* INSTRUCTIONS TO FOLLOW
List everything that Schema Registry helps to ensure as "a key component for data governance," according to the blog post below on Confluent Cloud and AWS Lambda.

Don’t miss out on Current in New Orleans, October 29-30th — save 30% with code PRM-WEB | Register today

Leveraging Confluent Cloud Schema Registry with AWS Lambda Event Source Mapping

Écrit par

Introduction

In our previous blog post, we introduced two ways that Confluent Cloud can integrate with AWS Lambda. One option is using Lambda’s Event Source Mapping (ESM) for Apache Kafka®, wherein Lambda creates a consumer group, consumes records off the provided topic, and triggers the Lambda function. The record is polled by the ESM, and the consumed record subsequently acts as the event data provided to (and processed by) the Lambda function. Earlier this year, we published a blog post showing how the Provisioned Mode for Kafka ESM can be used to build high-throughput event streaming applications with Confluent and Lambda. Since the release of this capability, customers have used this integration for workloads across call center analytics, airline ticketing and personalized notification systems, and image processing analytics. Due to customer interest in leveraging the simplicity of this integration for their event-driven Kafka applications, the Lambda team has released another enhancement to ESM to include support for Avro, Protobuf, and Confluent Schema Registry.

What’s the Point of Schema Registry Anyway?

Schema Registry provides a centralized repository for managing and validating schemas for topic message data as well as for serialization and deserialization of the data over the network. Producers and consumers to Kafka topics can use schemas to ensure data consistency and compatibility as schemas evolve. Thus, Schema Registry is a key component for data governance, helping to ensure data quality, adherence to standards, visibility into data lineage, audit capabilities, collaboration across teams, efficient application development protocols, and system performance.

* GIVEN ENTRIES
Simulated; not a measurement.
{"formula": "Rb2USb2Se6", "space_group": "C2/m", "property": "effective masses", "method": {"name": "r²SCAN+rVV10 without spin–orbit coupling or phonons, as the bare bands' conductivity masses, averaged over each edge's carriers at 300 K", "program": "The DFT code and BoltzTraP2 26.3.1"}, "notes": ["A carrier's mass is the harmonic mean over directions.", "The distance to the next band is the least at one k-point, among the states within 0.1 eV of the edge.", "The masses are averaged over magnetic domains.", "The moments are held in their order, which a real crystal may have lost at 300 K. Another order, even of nearly the same energy, can halve or double a heavy mass.", "Values are capped at 50 mₑ. A heavier mass is only rough, and the interpolation's noise can make it far too light.", "In reality an actinide's 5f bands are much changed by spin–orbit coupling and by correlation, which are left out, so the figures for any edge that is made of them are only a rough guide.", "The remaining notes are on the crystal's structure and ground state.", "A partly filled 5f shell has several states in r²SCAN, and a calculation can end in one that is up to 0.1 eV per atom above the lowest, with another gap and another ranking of the magnetic orders.", "The ground state's moments on uranium are the spins alone, without the orbital moments that spin–orbit coupling brings. The real moments on uranium, and their order, may be quite different, or they may vanish.", "r²SCAN puts the filled 5f levels of uranium too high and the empty ones too low, so the real gap may be much wider than r²SCAN's.", "With spin–orbit coupling a gap in r²SCAN+rVV10 is usually too narrow, so it needn't be nearer the real one than the gap without.", "r²SCAN+rVV10 can choose the wrong magnetic order, or give one to a crystal that really has none."], "caution": "Some of these results are doubtful; see the notes after them.", "values": {"electron_mass_mₑ": 30, "electron_masses_by_direction_mₑ": {"at 6° from a": 17, "along b": 34, "at 6° from the normal to the ab plane": "over 50"}, "electron_density_of_states_mass_mₑ": 15, "effective_density_of_conduction_states_at_300_K_per_cm3": 1.4e+21, "distance_to_the_next_conduction_band_of_its_spin_eV": 0.0, "hole_mass_mₑ": 7.4, "hole_masses_by_direction_mₑ": {"along b": 3.8, "at 7° from a": 7.9, "at 7° from the normal to the ab plane": "over 50"}, "hole_density_of_states_mass_mₑ": 6.5, "effective_density_of_valence_states_at_300_K_per_cm3": 4.1e+20, "distance_to_the_next_valence_band_of_its_spin_eV": 0.0}, "structure": {"cell": {"a": 7.233, "b": 12.492, "c": 8.4, "beta": 107.04}, "sites": [["Rb", "4g", 0, 0.1681, 0], ["U", "2c", 0, 0, 0.5], ["Sb", "4h", 0, 0.3302, 0.5], ["Se", "4i", 0.2626, 0, 0.3073], ["Se", "8j", 0.2338, 0.1648, 0.6958]], "relaxed_in": "r²SCAN+rVV10", "starting_structure": "a calculated one from the Alexandria database"}, "ground_state": {"method": "r²SCAN+rVV10", "program": "dft", "energy_above_hull_meV_per_atom": 14, "magnetic_order": "antiferromagnetic"}, "notes_on_the_results": {"notes": ["Electrons: 17.4 mₑ at 6° from a, 34.3 along b and 84 at 6° from the normal to the ab plane, with a harmonic mean of 30.5. Their density-of-states mass, with all bands and valleys, is 14.6 mₑ. At the edge's own wavevector, the next band of its spin lies 0.05 eV higher. Among the states within 0.1 eV of the edge, that vertical distance falls to zero.", "Holes: 3.82 mₑ along b, 7.94 at 7° from a and 51 at 7° from the normal to the ab plane, with a harmonic mean of 7.36. Their density-of-states mass, with all bands and valleys, is 6.46 mₑ. At the edge's own wavevector, the next band of its spin lies 0.07 eV lower. Among the states within 0.1 eV of the edge, that vertical distance falls to zero.", "HSE06 puts a band edge in another valley, so the masses may differ from these.", "The gap of these bands, 0.97 eV, is well under HSE06's, 1.95, so their edges may be other states than the real ones, or have other shapes.", "The magnetic cell is twice as large as the crystal's primitive cell. That folds the bands, so the next band can be the same one, brought from another wavevector.", "The remaining notes are on the crystal's structure and ground state.", "The spins lie 7.2 Å or more apart and hardly couple, so they would be paramagnetic at all but the lowest temperatures.", "The ground state's band edges weren't searched for again with spin–orbit coupling, so its gap with that may be too wide."], "on_the_method": {"known_error": "We have no test on magnets or on bands as narrow as its electrons' and holes', whose masses depend strongly on the functional, and whose real carriers often hop as small polarons."}}, "run_times": {"this_property": ["r²SCAN+rVV10 single point with band energies, 4 runs (22 atoms, 64 k-points, spin-polarised): from 2.9 min (bands at 46 k-points) to 4.4 min (bands at 320 k-points) on 16 vCPUs (Intel Xeon), summing to 15 min.", "BoltzTraP2, band interpolation and Boltzmann transport (22 atoms, 14 bands, 187 irreducible k-points): 4 s on 4 vCPUs (Intel Xeon).", "Together these used 4.0 vCPU-hours."]}}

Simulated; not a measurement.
{"material": "amorphous C₆₅B₁₈N₁₇ at 2.546 g/cm³", "nominal_atomic_percent": {"B": 18.0, "C": 65.0, "N": 17.0}, "how_its_cells_were_made": "Learned potentials (NEPs) cooled 6 melts of about 101 atoms (starting temperature 4300 to 5000 K) at 11 to 40 K/ps, at the stated density. Of several coolings of each, the amorphous one of lowest energy was annealed by the learned potential PET-MAD. The amorphous ones were 3 from NEP89. VASP, in r²SCAN+rVV10 without spin, then relaxed each glass's atoms at 0 K. Springs hindered gas molecules from forming while it was hot. The density is an input. So fast a quench leaves far more dangling bonds than a real film has, and the composition may really crystallise or unmix.", "cell": "Number 3 of 3. One cell's values scatter about the glass's.", "atoms_in_the_cell": {"B": 17, "C": 64, "N": 17}, "structure": {"method": "A learned potential's quench, last relaxed in r²SCAN+rVV10 by our DFT code.", "cubic_cell_side_angstrom": 9.191, "positions_angstrom": {"B": [[1.16, 9.16, 1.97], [6.9, 0.79, 7.27], [1.9, 3.52, 4.2], [8.45, 8.99, 0.22], [7.99, 7.05, 2.19], [5.13, 0.31, 2.64], [5.61, 0.27, 0.3], [5.93, 7.45, 1.69], [5.12, 5.02, 0.6], [5.95, 2.69, 8.58], [2.6, 0.3, 5.5], [4.36, 1.95, 1.06], [5.24, 2.55, 6.34], [0.47, 5.28, 3.25], [3.28, 1.87, 3.27], [0.17, 6.59, 0.93], [3.95, 9.18, 7.63]], "C": [[8.38, 1.74, 3.01], [4.83, 5.11, 5.95], [0.11, 5.49, 7.28], [5.54, 5.01, 4.65], [6.85, 4.67, 4.61], [3.14, 2.06, 0.13], [7.07, 3.62, 0.94], [1.92, 7.74, 0.18], [2.47, 7.22, 2.42], [0.89, 6.47, 7.8], [8.21, 2.45, 5.2], [3.61, 6.93, 4.34], [2.29, 5.12, 0.1], [9.08, 0.85, 3.84], [1.46, 1.18, 6.74], [4.13, 7.48, 5.79], [2.08, 3.48, 1.75], [8.62, 2.08, 8.58], [6.56, 3.99, 2.23], [2.38, 3.52, 7.45], [8.07, 2.67, 0.71], [3.79, 5.08, 8.68], [2.41, 4.78, 1.52], [2.63, 7.74, 3.71], [8.34, 5.88, 6.28], [0.91, 7.76, 7.37], [5.62, 0.59, 5.13], [5.31, 4.56, 2.17], [2.0, 2.54, 6.5], [8.1, 3.41, 6.23], [7.15, 8.03, 5.33], [0.27, 0.77, 1.04], [7.89, 2.75, 3.85], [4.88, 7.62, 4.54], [5.36, 8.91, 4.02], [2.82, 5.86, 2.4], [6.66, 0.06, 5.92], [1.94, 8.76, 4.27], [4.62, 3.93, 6.59], [3.36, 1.63, 4.8], [4.78, 4.95, 3.44], [0.23, 4.24, 7.94], [8.66, 3.19, 7.53], [0.08, 8.27, 6.39], [1.53, 8.55, 8.35], [3.61, 5.67, 3.54], [8.86, 1.22, 5.16], [4.91, 7.24, 8.74], [0.32, 0.47, 6.16], [0.82, 1.63, 9.13], [4.18, 6.3, 7.95], [1.45, 6.37, 9.13], [1.8, 2.75, 0.41], [1.67, 0.8, 8.15], [3.63, 4.05, 7.62], [4.34, 6.3, 6.58], [5.09, 8.58, 8.42], [1.57, 3.94, 8.63], [0.92, 0.04, 3.43], [8.25, 7.34, 5.92], [6.33, 7.71, 4.13], [8.56, 1.78, 1.67], [7.2, 3.86, 3.49], [7.73, 4.71, 5.77]], "N": [[4.81, 1.66, 5.32], [6.75, 7.1, 2.89], [6.22, 4.06, 9.12], [9.1, 6.12, 2.3], [4.24, 1.4, 2.36], [1.0, 4.59, 4.21], [6.18, 2.07, 7.29], [5.77, 8.86, 1.57], [7.93, 0.68, 8.35], [5.43, 6.59, 0.65], [8.3, 7.59, 0.79], [2.56, 2.76, 5.26], [3.49, 8.66, 6.38], [2.04, 8.13, 1.49], [3.08, 1.09, 8.4], [2.29, 2.85, 2.96], [5.54, 1.72, 0.34]]}}, "density": {"method": "It's an input.", "g_per_cm3": 2.55}, "pressure": {"method": "The static pressure at that density, in r²SCAN+rVV10 by our DFT code.", "known_error": "It was within 1.5 GPa of VASP's in 19 films. It depends on the quench, and isn't a prediction of a deposited film's stress.", "gpa": 8.8}, "thermal_conductivity": {"method": "Calculated by the harmonic theory of Allen and Feldman, in r²SCAN+rVV10 without spin, by our plane-wave PAW DFT code. That relaxed the cell's atoms again at its volume, to 0.003 eV/Å, and found its force constants by perturbation theory, at 500 eV and the k-point (¼, ¼, ¼). They were interpolated to 4×4×4 wavevectors. The long-ranged forces of the Born charges are left out in this cell, where the filled and empty levels at that k-point, which may be a defect's, lie within 0.5 eV, and the levels there are smeared by 0.05 eV. A mode's diffusivity sums its couplings to the others by the heat flux, and we gave that sum's delta function a Gaussian's standard deviation of 2.7 meV, which is four spacings of the lower half of the modes. The modes have Bose–Einstein statistics, and the structure is frozen at every temperature. Anharmonicity, the long free paths of sound waves, any electrons' heat and a film's interfaces are left out.", "known_error": "It failed its check, and can read far too low. For 17 films of silicon nitride, silicon and carbon at room temperature, it gave a median 0.7 of the measured value, and 0.4 to 1.0 for eight in ten. It told them apart no better than one constant does. Hydrogenated silicon came out at a third of the measured value, and a bulk diamond-like carbon at under a tenth. Three carbon films read 0.8 to 1.5 at room temperature, and 0.4 to 0.9 at 100 K.", "cautions": ["Some of these results are doubtful; see the notes after them."], "at_300_k_w_per_m_k": 1.82, "along_x_y_and_z_at_300_k_w_per_m_k": [1.27, 1.95, 2.24], "by_temperature_w_per_m_k": {"100 K": 0.438, "150 K": 0.807, "200 K": 1.18, "250 K": 1.52, "300 K": 1.82, "400 K": 2.27, "500 K": 2.58, "600 K": 2.8}, "notes_on_the_results": {"cautions": ["In this cell, halving or doubling the Gaussian changes the value at 100 K by 20%."]}}, "notes_on_the_results": {"remarks": ["3 of the 6 melts ended with crystallites or stacked layers, and are left out."]}, "run_times": ["r²SCAN+rVV10 relaxation, perturbation theory and Allen–Feldman sums in our DFT code (98 atoms): 295 s on 16 vCPUs (AMD EPYC)."]}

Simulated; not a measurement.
{"formula": "CuTaO3", "space_group": "Pnma", "property": "large polarons", "method": {"name": "r²SCAN, by Fröhlich's model and Feynman's solution of it, from the band masses, the Born charges and the vibrations at Γ", "program": "dft", "known_error": "In our tests on six simple semiconductors and halides, the electrons' coupling lay within 20% of the value that follows from measurements in five (listed by Devreese, arXiv:cond-mat/0004497) and was half of it in CuCl (whose measured phonon we took from memory), and holes, edges of d or f bands and compounds of Pb, Bi or Po weren't tested."}, "notes": ["Spin–orbit coupling is left out. Where an edge is made of the levels of Ta, other than s levels, it can change that carrier's mass severalfold, and the other values change with the mass.", "Masses are in electron masses, at the polar phonons' energy from each band edge, and α is the Fröhlich coupling. The model leaves out short-range forces, which can trap a carrier whatever its α.", "Here k is in the reciprocal vectors of the cell that is given.", "The remaining notes are on the crystal's structure and ground state.", "r²SCAN binds monovalent Cu in oxides too weakly against divalent Cu and the metal, by about 0.1 eV for each Cu atom in our test against measurement. So it makes Cu₂O unstable against CuO and Cu, though the real one is stable.", "r²SCAN puts Cu's and Ag's filled d levels too high, so such a compound's gap is typically 0.8 to 1.5 eV too narrow, and can close.", "With spin–orbit coupling a gap in r²SCAN is usually too narrow, so it needn't be nearer the real one than the gap without."], "caution": "Some of these results are doubtful; see the notes after them.", "values": {"electron_frohlich_coupling": null, "electron_polaron_binding_meV": null, "electron_polaron_mass_m_e": null, "hole_frohlich_coupling": null, "hole_polaron_binding_meV": null, "hole_polaron_mass_m_e": null, "mean_longitudinal_polar_phonon_meV": null}, "structure": {"cell": {"a": 5.602, "b": 7.701, "c": 5.2}, "sites": [["Cu", "4c", 0.07, 0.25, 0.4795], ["Ta", "4a", 0, 0, 0], ["O", "4c", 0.0209, 0.25, 0.1073], ["O", "8d", 0.2028, 0.0545, 0.6965]], "relaxed_in": "r²SCAN", "starting_structure": "a calculated one from the Open Quantum Materials Database"}, "ground_state": {"method": "r²SCAN", "program": "dft", "energy_above_hull_meV_per_atom": 102, "magnetic_order": "none"}, "notes_on_the_results": {"notes": ["A vibration at Γ is imaginary, at 30i cm⁻¹, so the crystal would distort. That vibration's kinetic energy is 88% Ta.", "ε∞ is 8.09. What follows is for the undistorted crystal, and leaves out any vibration that stays imaginary with the long wave's own field. By the others, 1/ε∞ − 1/ε₀, as a mean over directions, is 0.118. The longitudinal polar modes that screen most lie between 30 and 87 meV. Of all this, only ε∞ counts as a value.", "Electrons, at the zone-boundary point k = (0.5, 0, 0.5): the conductivity mass is 0.63, and α uses ⟨√m⟩² = 0.77, over 2 bands. Summed over the polar modes, α is 1.63, and with a mean phonon of 60 meV the length √(ħ/2mω) is 9.1 Å. The polaron is bound by 99.3 meV, and its mass is 0.89. With the band's anisotropy, the coupling is taken to add to the polaron's mass as α = 1.85 would in a round band. The bands' mixing, which is left out, would make the polaron heavier. By direction and band, the masses run from about 0.37 to 4.7 or more, so one mass stands for them only roughly. None of these numbers for the electrons counts as a value, since the crystal would distort, and since in r²SCAN another valley at Γ, or a flat stretch of the band, lies within 0.05 eV of their edge, and the model leaves that out.", "Holes, at the zone-boundary point k = (0.5, 0, 0): the conductivity mass is 6.0, and α uses ⟨√m⟩² = 6.3, over 2 bands. Summed over the polar modes, α is 4.69, and with a mean phonon of 60 meV the length √(ħ/2mω) is 3.2 Å. The polaron is bound by 301 meV, and its mass is 23. The bands' mixing, which is left out, would make the polaron heavier. So heavy a carrier, with so short a length, may really be a small polaron, which this model doesn't describe. Another valley at the zone-boundary point k = (0.5, 0, 0.5), 0.06 eV further from the gap, is left out. None of these numbers for the holes counts as a value, since the crystal would distort.", "With so narrow a calculated gap, ε∞ and a light band's mass can be far off, and the polarons' values with them.", "The remaining notes are on the crystal's structure and ground state.", "Another structure of this formula, one from the Materials Project in space group C2/m, lies 60 meV per atom below the crystal."]}, "run_times": {"this_property": ["r²SCAN DFPT Γ-point phonons, permittivity and Born charges with their ground state (20 atoms, 96 k-points, further k-points of its own for the field's response): 66 s on 16 vCPUs (AMD EPYC).", "r²SCAN DFPT Γ-point phonons with their ground state (20 atoms, 420 k-points): 4.7 min on 16 vCPUs (Intel Xeon).", "r²SCAN single point with band energies, 2 runs (20 atoms, 96 k-points, bands at 56 k-points): 7 to 9 s each on 16 vCPUs (AMD EPYC).", "r²SCAN single point with band energies, 6 runs (20 atoms, 96 k-points): from 20 s (bands at 7 k-points) to 45 s (bands at 24 k-points) on 4 vCPUs (Intel Xeon), summing to 2.9 min.", "Together these used 1.8 vCPU-hours."]}}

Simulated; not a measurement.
{"formula": "FePd5Ga2", "space_group": "Pbam", "property": "relaxed structure and formation energy", "method": {"name": "r²SCAN", "program": "dft", "known_error": "On magnetic metals in our tests, it missed measured formation enthalpies by 0.08 eV per atom and volumes by 2% on average. Its competing phases and elements may have used any of our builds. Put on one zero, their energies agreed within 0.13 meV per atom in nine of ten, but about one magnetic run in fifty ended in another state."}, "notes": ["A learned potential took the relaxation's first steps, and DFT finished it. No distortion of lower symmetry was looked for, except any that an order of spins or orbitals brings, so the crystal may be unstable against one.", "The hull is built from a list of measured and predicted phases of these elements, in the same method. Most of those were relaxed by a learned potential and then loosely by DFT, which in a few left the potential's cell as it was.", "In our tests the cohesive energies of 22 transition metals missed by 0.4 eV per atom on average, and a compound carries its elements' errors in proportion.", "The states at the Fermi level are averaged over about 0.1 eV.", "A label such as Pd1 counts that element's sites, in the structure's order.", "Our list of phases has no other structure of this formula, so none was compared.", "r²SCAN puts the magnetic metals Cr, Fe and Co too low in energy beside many of their compounds, so one that has been made can seem unstable, most of all where that element is among its competing phases. In our tests, the formation energies of CoSb, Co₂P, Zr₂Co, HfCo₂, FeGe, FeSi and Cr₃Si lay about 0.1 to 0.2 eV per atom above measured ones, but those of Pt's alloys with Cr or Fe (CrPt₃, FePt, FePt₃ and Fe₃Pt) lay about as far below.", "r²SCAN can give a metal moments that are too large, or that the real one lacks, and can choose the wrong order."], "values": {"formation_energy_eV_per_atom": -0.462, "energy_above_hull_meV_per_atom": 52, "cohesive_energy_eV_per_atom": 4.32, "band_gap_eV": 0.0, "states_at_fermi_level_per_eV_per_atom": 0.38, "unenhanced_sommerfeld_coefficient_mJ_per_K2_per_mol_of_atoms": 0.91, "density_g_per_cm3": 10.47, "volume_Å3_per_atom": 14.42, "magnetic_order": "ferromagnetic", "kind_of_order_is_decided_in_this_method": true, "net_moment_μB_per_formula_unit": 3.82, "dimensions_of_bonding": 3, "is_polar": false, "nearest_neighbours_Å": {"Fe–Pd": 2.56, "Pd–Ga": 2.6}, "neighbours": {"Fe": "8 Pd (6 at 2.56 and 2 at 2.71 Å) and 4 Ga at 3.01 Å [distorted cuboctahedron]", "Pd1": "4 Ga at 2.67 Å, 2 Fe at 2.71 Å and 6 Pd (4 at 2.83 and 2 at 2.85 Å) [cuboctahedron]", "Pd2": "1 Fe at 2.56 Å, 4 Ga (2 at 2.60 and 2 at 2.79 Å) and 7 Pd (2 at 2.72, 2 at 2.84 and 3 at 2.85 Å) [cuboctahedron]", "Pd3": "2 Fe at 2.56 Å, 4 Ga at 2.63 to 2.81 Å and 6 Pd (2 at 2.83, 2 at 2.84 and 2 at 2.85 Å)", "Ga": "10 Pd at 2.60 to 2.81 Å and 2 Fe at 3.01 Å [cuboctahedron]"}, "shortest_distances_of_other_pairs_Å": {"Ga–Ga": 3.55, "Fe–Fe": 3.99}, "lowest_mixture_of_other_formulas": [{"formula": "Pd2Ga", "space_group": "Pnma", "share_of_atoms": 0.75, "formation_energy_eV_per_atom": -0.645, "structure_is_from": "the Materials Project"}, {"formula": "FePd2", "space_group": "I4/mmm", "share_of_atoms": 0.15, "formation_energy_eV_per_atom": -0.161, "structure_is_from": "Alexandria"}, {"formula": "Fe3Pd", "space_group": "P4/nmm", "share_of_atoms": 0.1, "formation_energy_eV_per_atom": -0.07, "structure_is_from": "our own calculations"}], "energy_above_that_mixture_meV_per_atom": 52}, "structure": {"cell": {"a": 5.411, "b": 10.683, "c": 3.991}, "sites": [["Fe", "2a", 0, 0, 0], ["Pd", "2c", 0, 0.5, 0], ["Pd", "4g", 0.0773, 0.2362, 0], ["Pd", "4h", 0.2003, 0.8896, 0.5], ["Ga", "4h", 0.1836, 0.6376, 0.5]], "relaxed_in": "r²SCAN", "before_relaxation": {"source": "a calculated one from the Alexandria database", "space_group": "Pbam", "cell": {"a": 5.46, "b": 10.804, "c": 4.017}, "sites": [["Fe", "2a", 0, 0, 0], ["Pd", "2c", 0, 0.5, 0], ["Pd", "4g", 0.0712, 0.2369, 0], ["Pd", "4h", 0.202, 0.8897, 0.5], ["Ga", "4h", 0.187, 0.6375, 0.5]]}}, "notes_on_the_results": {"notes": ["The formation energy is relative to ferromagnetic bcc Fe, fcc Pd (ferromagnetic in r²SCAN, unlike the real metal; the moments lower that metal by about 10 meV per Pd atom) and α-Ga."]}, "run_times": {"relaxation_and_ground_state": ["The learned potential PET-OMat, first guess at the structure, which DFT may not use (16 atoms): 7 s on 4 vCPUs (Intel Xeon).", "r²SCAN single point, 2 runs (16 atoms): 13 s (192 k-points, light settings) and 32 s (48 k-points, spin-polarised) on 4 vCPUs.", "r²SCAN single point, 15 runs (spin-polarised): from 10 s (16 atoms, 192 k-points, light settings) to 4.3 min (64 atoms, 64 k-points, light settings) on 16 vCPUs, summing to 18 min.", "r²SCAN relaxation, 3 runs (spin-polarised): from 24 s (16 atoms, 180 k-points, 5 steps) to 4.7 min (32 atoms, 200 k-points, 6 steps) on 16 vCPUs, summing to 5.7 min.", "r²SCAN single point with band energies (16 atoms, 400 k-points, bands at 183 k-points, spin-polarised): 56 s on 16 vCPUs (AMD EPYC).", "Together these used 6.5 vCPU-hours."]}}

* WRITTEN RESPONSE
- Data quality
- Adherence to standards
- Visibility into data lineage
- Audit capabilities
- Collaboration across teams
- Efficient application development protocols
- System performance